**What needs to be done:**
In the bug report on __builtin_convertvector, which component is the bug filed under?
------ Given passage
[Bug target/95762] New: Failure to optimize __builtin_convertvector from vector of 16 chars to vector of 16 shorts in a single instruction on AVX2

public inbox for gcc-bugs@sourceware.org
help / color / mirror / Atom feed

* [Bug target/95762] New: Failure to optimize __builtin_convertvector from vector of 16 chars to vector of 16 shorts in a single instruction on AVX2
@ 2020-06-19  9:35 gabravier at gmail dot com
  2020-06-19  9:45 ` [Bug target/95762] " rguenth at gcc dot gnu.org
                   ` (4 more replies)
  0 siblings, 5 replies; 6+ messages in thread
From: gabravier at gmail dot com @ 2020-06-19  9:35 UTC (permalink / raw)
  To: gcc-bugs

https://gcc.gnu.org/bugzilla/show_bug.cgi?id=95762

            Bug ID: 95762
           Summary: Failure to optimize __builtin_convertvector from
                    vector of 16 chars to vector of 16 shorts in a single
                    instruction on AVX2
           Product: gcc
           Version: 11.0
            Status: UNCONFIRMED
          Severity: normal
          Priority: P3
         Component: target
          Assignee: unassigned at gcc dot gnu.org
          Reporter: gabravier at gmail dot com
  Target Milestone: ---

typedef int8_t v16i8 __attribute__((vector_size(16)));
typedef int16_t v16i16 __attribute__((vector_size(32)));

auto f(v16i8 a)
------------
------ Extracted records
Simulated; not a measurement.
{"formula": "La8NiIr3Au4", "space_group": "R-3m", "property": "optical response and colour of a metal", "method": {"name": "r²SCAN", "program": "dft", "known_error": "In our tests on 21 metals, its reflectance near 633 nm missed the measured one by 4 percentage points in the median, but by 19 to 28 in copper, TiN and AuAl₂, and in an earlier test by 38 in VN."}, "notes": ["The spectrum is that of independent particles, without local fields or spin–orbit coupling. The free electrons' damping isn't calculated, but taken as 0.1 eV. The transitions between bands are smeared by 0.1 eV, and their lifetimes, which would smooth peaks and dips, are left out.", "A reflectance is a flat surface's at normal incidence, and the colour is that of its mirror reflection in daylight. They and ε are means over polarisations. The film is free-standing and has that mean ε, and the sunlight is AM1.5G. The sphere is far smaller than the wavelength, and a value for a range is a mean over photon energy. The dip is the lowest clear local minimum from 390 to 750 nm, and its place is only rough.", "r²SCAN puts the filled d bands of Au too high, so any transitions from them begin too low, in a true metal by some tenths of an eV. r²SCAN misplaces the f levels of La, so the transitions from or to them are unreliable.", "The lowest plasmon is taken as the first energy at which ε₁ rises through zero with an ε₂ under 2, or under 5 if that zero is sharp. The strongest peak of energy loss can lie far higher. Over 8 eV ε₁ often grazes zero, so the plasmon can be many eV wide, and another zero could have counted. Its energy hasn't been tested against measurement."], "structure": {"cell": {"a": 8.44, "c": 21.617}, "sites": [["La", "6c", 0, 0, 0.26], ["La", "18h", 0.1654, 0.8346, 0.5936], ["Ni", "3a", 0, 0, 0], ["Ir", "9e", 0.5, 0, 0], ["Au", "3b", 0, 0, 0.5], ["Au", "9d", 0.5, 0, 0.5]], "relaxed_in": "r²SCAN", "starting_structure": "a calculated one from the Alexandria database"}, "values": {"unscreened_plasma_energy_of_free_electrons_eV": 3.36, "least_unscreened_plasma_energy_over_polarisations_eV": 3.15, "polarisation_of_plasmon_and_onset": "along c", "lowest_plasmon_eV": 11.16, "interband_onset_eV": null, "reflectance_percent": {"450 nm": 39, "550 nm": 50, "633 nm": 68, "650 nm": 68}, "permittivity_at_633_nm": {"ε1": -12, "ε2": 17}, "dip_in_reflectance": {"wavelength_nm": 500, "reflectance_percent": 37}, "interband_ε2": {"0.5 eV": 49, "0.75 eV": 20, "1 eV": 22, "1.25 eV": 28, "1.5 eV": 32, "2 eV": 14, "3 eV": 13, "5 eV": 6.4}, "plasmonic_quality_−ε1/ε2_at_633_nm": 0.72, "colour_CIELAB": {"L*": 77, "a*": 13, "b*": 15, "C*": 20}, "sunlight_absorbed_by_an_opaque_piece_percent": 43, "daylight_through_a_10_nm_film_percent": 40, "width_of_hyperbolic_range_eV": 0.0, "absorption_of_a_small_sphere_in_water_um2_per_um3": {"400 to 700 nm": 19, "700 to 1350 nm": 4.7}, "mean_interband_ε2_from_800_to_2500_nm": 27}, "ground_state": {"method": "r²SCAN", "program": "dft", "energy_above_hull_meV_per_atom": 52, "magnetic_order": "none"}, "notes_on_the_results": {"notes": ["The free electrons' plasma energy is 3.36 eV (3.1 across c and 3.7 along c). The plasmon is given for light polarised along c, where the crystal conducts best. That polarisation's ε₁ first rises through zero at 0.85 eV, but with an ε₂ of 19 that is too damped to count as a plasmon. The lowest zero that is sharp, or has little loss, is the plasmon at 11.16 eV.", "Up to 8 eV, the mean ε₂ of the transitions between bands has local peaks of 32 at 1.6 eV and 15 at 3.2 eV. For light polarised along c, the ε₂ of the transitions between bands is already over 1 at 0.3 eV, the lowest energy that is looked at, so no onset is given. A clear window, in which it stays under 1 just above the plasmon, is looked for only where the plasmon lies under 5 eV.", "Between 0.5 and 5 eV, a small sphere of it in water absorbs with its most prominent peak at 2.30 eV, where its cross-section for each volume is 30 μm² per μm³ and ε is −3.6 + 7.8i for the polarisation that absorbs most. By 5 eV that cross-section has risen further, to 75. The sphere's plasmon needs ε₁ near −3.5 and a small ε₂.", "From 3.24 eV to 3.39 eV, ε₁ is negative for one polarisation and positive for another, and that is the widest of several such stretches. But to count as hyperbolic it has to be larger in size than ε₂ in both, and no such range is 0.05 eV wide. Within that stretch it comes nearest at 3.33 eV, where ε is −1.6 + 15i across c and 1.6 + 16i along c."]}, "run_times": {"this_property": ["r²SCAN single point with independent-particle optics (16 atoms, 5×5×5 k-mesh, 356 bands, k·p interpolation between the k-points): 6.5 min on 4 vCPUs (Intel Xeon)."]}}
------------
------ Extracted records
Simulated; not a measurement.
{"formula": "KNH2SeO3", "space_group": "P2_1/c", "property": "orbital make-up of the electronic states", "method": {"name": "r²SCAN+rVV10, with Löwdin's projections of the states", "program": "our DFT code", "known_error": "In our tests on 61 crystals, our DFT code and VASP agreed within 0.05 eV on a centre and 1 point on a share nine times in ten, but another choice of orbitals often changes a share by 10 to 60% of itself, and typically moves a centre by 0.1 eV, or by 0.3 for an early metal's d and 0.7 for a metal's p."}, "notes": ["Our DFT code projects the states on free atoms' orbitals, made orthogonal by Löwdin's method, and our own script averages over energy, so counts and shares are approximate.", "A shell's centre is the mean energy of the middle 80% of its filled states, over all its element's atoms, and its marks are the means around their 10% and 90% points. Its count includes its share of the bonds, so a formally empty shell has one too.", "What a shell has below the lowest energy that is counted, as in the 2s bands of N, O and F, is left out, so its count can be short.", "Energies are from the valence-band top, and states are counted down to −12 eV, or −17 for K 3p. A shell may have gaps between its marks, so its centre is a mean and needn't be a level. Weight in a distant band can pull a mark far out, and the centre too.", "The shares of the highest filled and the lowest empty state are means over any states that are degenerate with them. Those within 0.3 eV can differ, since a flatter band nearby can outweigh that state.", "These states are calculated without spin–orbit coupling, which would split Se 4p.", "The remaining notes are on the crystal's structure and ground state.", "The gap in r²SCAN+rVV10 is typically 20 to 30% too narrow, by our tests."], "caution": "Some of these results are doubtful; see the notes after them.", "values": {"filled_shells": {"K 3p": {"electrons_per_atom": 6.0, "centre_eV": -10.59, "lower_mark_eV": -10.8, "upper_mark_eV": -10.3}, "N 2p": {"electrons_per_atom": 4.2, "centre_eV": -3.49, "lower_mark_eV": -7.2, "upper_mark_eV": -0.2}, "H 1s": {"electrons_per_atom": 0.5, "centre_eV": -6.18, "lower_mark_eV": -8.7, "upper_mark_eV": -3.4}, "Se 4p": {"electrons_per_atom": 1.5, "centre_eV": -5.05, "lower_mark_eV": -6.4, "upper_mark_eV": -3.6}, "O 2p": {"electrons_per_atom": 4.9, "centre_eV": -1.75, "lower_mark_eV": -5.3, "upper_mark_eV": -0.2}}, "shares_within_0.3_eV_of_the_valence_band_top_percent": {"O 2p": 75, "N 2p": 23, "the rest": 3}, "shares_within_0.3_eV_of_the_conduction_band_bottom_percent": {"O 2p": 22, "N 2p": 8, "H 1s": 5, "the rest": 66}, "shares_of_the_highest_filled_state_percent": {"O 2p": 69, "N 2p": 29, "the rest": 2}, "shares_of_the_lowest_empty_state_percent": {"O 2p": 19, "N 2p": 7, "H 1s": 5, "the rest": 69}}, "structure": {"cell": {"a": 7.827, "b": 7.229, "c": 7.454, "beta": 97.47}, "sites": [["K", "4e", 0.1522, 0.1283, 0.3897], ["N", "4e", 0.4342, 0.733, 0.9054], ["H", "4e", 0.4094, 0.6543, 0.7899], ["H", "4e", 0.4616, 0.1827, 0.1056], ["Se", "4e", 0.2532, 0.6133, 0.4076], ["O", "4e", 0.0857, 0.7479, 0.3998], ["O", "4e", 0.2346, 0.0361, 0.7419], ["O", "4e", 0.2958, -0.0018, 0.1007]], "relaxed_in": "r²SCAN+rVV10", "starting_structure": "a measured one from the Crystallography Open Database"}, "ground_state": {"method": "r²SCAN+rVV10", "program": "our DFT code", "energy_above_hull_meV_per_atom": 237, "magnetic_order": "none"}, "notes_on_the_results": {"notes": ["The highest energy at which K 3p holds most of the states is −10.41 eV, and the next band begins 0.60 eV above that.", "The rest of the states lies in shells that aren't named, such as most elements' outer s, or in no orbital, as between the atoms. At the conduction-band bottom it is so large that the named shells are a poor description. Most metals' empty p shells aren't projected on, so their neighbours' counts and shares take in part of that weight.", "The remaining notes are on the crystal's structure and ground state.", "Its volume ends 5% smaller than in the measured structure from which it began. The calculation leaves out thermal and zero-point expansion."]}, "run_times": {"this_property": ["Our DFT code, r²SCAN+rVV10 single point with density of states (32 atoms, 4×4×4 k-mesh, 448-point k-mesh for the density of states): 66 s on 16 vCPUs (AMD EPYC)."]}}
------------
------ Extracted records
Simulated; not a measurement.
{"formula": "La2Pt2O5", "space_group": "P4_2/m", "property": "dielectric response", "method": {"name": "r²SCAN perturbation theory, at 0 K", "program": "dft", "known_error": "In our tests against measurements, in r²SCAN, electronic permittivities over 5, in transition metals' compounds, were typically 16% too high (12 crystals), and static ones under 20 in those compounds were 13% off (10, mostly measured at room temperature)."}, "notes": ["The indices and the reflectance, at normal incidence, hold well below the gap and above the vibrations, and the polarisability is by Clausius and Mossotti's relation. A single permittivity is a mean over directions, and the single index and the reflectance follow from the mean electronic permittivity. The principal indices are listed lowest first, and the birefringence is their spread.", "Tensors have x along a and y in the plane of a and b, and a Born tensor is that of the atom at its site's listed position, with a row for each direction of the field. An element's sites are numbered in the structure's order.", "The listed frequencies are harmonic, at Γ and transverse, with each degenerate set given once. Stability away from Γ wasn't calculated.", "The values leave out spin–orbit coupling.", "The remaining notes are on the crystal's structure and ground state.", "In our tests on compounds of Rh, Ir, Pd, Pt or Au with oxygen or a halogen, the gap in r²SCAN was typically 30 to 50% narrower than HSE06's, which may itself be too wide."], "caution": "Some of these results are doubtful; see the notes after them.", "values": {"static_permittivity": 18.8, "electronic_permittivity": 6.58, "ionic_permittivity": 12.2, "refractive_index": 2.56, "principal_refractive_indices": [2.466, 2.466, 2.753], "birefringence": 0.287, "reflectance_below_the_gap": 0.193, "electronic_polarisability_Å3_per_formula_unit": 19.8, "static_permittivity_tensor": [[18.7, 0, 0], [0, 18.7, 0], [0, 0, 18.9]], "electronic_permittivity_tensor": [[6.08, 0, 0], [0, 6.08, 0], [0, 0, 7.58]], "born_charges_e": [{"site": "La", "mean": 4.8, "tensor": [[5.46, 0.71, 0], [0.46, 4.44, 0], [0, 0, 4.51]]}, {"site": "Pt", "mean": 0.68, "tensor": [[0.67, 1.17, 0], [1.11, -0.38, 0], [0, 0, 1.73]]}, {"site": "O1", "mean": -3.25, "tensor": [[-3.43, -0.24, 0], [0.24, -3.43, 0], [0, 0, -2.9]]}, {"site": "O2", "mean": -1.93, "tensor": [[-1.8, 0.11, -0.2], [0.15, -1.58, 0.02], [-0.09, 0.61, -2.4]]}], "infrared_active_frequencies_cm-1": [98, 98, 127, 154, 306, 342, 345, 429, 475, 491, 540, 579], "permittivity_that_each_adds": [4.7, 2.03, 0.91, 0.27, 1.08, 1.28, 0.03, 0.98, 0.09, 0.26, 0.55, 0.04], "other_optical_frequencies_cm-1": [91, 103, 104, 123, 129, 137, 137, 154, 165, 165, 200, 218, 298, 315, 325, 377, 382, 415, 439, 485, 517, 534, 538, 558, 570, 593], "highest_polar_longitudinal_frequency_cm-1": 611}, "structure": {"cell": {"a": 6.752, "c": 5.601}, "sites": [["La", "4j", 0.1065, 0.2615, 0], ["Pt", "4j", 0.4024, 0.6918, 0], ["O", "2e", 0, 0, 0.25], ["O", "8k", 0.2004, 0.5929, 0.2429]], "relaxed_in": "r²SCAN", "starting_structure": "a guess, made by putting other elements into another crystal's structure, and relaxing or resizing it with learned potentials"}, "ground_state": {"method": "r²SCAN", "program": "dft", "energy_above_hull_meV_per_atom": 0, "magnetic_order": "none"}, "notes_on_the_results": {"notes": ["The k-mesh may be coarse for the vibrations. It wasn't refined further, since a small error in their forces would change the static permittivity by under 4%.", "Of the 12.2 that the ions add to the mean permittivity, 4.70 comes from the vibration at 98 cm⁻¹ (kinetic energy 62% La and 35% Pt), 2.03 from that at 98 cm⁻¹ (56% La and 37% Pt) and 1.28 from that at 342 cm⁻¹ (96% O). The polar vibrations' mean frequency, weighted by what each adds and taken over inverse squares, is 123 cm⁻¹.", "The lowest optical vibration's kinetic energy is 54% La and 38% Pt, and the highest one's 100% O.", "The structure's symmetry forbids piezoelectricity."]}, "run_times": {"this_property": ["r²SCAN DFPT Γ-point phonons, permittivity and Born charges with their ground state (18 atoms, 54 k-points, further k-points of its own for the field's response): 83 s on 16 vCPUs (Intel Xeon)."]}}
------------
**Task result:**
target